No Can be Beautiful
“No, no, no! Not again. I get asked to do things all the time,” my friend vented to me. She is not being singled out. I hear others speak about being roped into things they’d rather not do. This is a natural part of life, so we had better get used to saying “no” to the things we don’t want to do.
I am guilty of seeking out help or volunteers. When people see me coming I know they want to hide. I don’t mind when people say “no”. Their “no” is usually followed by a long explanation, but I don’t need one. I want to stop people, but I don’t want to be rude. The right person always appears and everything works out.
I never want to make people feel guilty or uncomfortable. If only others could see how relaxed my thoughts were, then they could relax too. Asking for help and saying “no” shouldn’t be so difficult. I was raised with the notion that it was an honor to be asked to help. And that you must be polite. What about honoring myself and being polite to my inner soul?
I used to say “yes” to everything. I was continuously on the run. I helped a lot of people, but I wasn’t truly happy. I didn’t realize how important happiness is. I had faked happy for so long I believed I was happy.

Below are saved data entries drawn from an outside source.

{"compound": "TlSe-type In0.5Ga0.5Te", "system": "positive charge carriers (holes)", "method": "HSE06 + SOC", "thermopower S with 1e+18 carriers/cm³ at 600 K [uV/K]": 29, "thermopower S with 1e+19 carriers/cm³ at 600 K [uV/K]": 60, "thermopower S with 1e+20 carriers/cm³ at 600 K [uV/K]": 111}
{"compound": "Ca2Pd3AuIn2", "space_group": "P3m1", "system": "Ca 2p core level, reference: calcium, in space group 225", "method": "r2SCAN meta-GGA", "XPS binding energy referenced to EF [eV]": 345.38, "chemical shift of the core level [eV]": -0.82, "initial-state contribution to the core-level shift [eV]": -1.48, "screening contribution to the core-level shift [eV]": 0.66}
{"compound": "monoclinic aluminum niobate", "space_group": "C2/m, monoclinic", "method": "r2SCAN meta-GGA", "high-frequency dielectric constant ε∞": 3.90, "ionic contribution to the dielectric constant": 8.52, "refr. index": 1.97, "birefringence Δn": 0.120, "normal-incidence reflectivity from ε∞": 0.107, "electronic dipole polarizability [Å³ per formula unit]": 8.28}
{"compound": "tellurium dioxide (TeO2)", "space_group": "C2, monoclinic", "method": "r2SCAN meta-GGA", "static εr": 17.4, "observed": "TeO2 (paratellurite, P41212): static permittivity = 23.44 (single crystal, 300 K)"}
{"compound": "Td-tungsten ditelluride", "method": "r2SCAN+rVV10", "volumetric expansion from zero-point vibrations relative to the static lattice [% of volume]": 0.17, "300 K volume [A^3/atom]": 26.51, "crystal density (300 K) [g/cm^3]": 9.17, "static-lattice bulk modulus [GPa]": 30, "incompressibility at 0 K [GPa]": 29, "incompressibility at 300 K [GPa]": 28, "observed": "density = 9.43 g/cm³"}
{"compound": "TlLuTe2", "space_group": "R-3m, rhombohedral", "method": "r2SCAN + SOC", "remark": "The undoped crystal's own electrons and holes change the coefficient by 10 μV/K or more up to 10¹⁸ per cm³ at 900 K, and the second set's often at heavier doping and lower temperature too. Those values hang on the gap, and on giving electrons and holes the same relaxation time. r2SCAN usually makes a gap too narrow. HSE06 gives these bands a gap of 0.79 eV", "intrinsic carrier density at 600 K [per cm³]": 1e+17, "intrinsic carrier density at 900 K [per cm³]": 1.4e+18}
{"compound": "RbTl(SO4)2", "space_group": "R32, rhombohedral", "system": "positive charge carriers (holes)", "method": "r2SCAN + SOC", "thermopower S with 1e+18 carriers/cm³ at 900 K [uV/K]": 834, "thermopower S with 1e+19 carriers/cm³ at 900 K [uV/K]": 636, "thermopower S with 1e+20 carriers/cm³ at 900 K [uV/K]": 438, "thermopower S with 1e+21 carriers/cm³ at 900 K [uV/K]": 242}
{"compound": "SrCuScSeS2", "space_group": "Cmcm, orthorhombic", "system": "electron transport", "method": "HSE06 + SOC", "thermopower S with 1e+18 carriers/cm³ at 600 K [uV/K]": -562, "thermopower S with 1e+19 carriers/cm³ at 600 K [uV/K]": -366, "thermopower S with 1e+20 carriers/cm³ at 600 K [uV/K]": -181, "thermopower S with 1e+21 carriers/cm³ at 600 K [uV/K]": -61}
{"compound": "double perovskite Ca2CrTaO6", "method": "r2SCAN+U and HSE06", "static εr": 20.0}
{"compound": "BeSiP2", "space_group": "I-42d, tetragonal", "method": "HSE06 + SOC", "S (undoped, τ ∝ 1/DOS, 900 K) [uV/K]": -418}
{"compound": "ZnMnGa4Se8", "space_group": "P-4, tetragonal", "method": "r2SCAN+rVV10 and HSE06", "ν of the strongest IR band [1/cm]": 238, "maximum IR mode intensity [km/mol]": 612, "total infrared intensity [km/mol]": 2645, "maximum polar LO phonon wavenumber [1/cm]": 277}
{"compound": "MgZnSn2As4", "space_group": "I-4", "method": "r2SCAN+rVV10", "percent expansion of the a axis for 1% volume expansion": 0.35, "Δc/c (%) per 1% ΔV/V": 0.31}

Just this week I received a telephone call. I was asked to help out for an eight-month commitment. This is something I’ve done before. I know I could do it and I would rock it, but my heart isn’t there. I wouldn’t enjoy it. I had to let her know I couldn’t help this year. I told her I am honored she thought of me, because I am. They knew I would be great, which is a wonderful feeling.
I reflected on that phone call. In the past, I would have panicked, not knowing how to say “no.” I would have ended up helping out of guilt. Nowadays, my life is very quiet. I am at peace most of the time. This phone call brought joy. I said, “no” without panicking and with a warm heart. Someone from the past remembered me. This is a great example that you are being thought of on any given day.
When saying, “No,” you should feel joy and happiness for honoring yourself. You did make a commitment to yourself.
When I was asked to join “Consciously Woman”, I was excited and full of joy. You should feel that way to every, “Yes,” decision you make.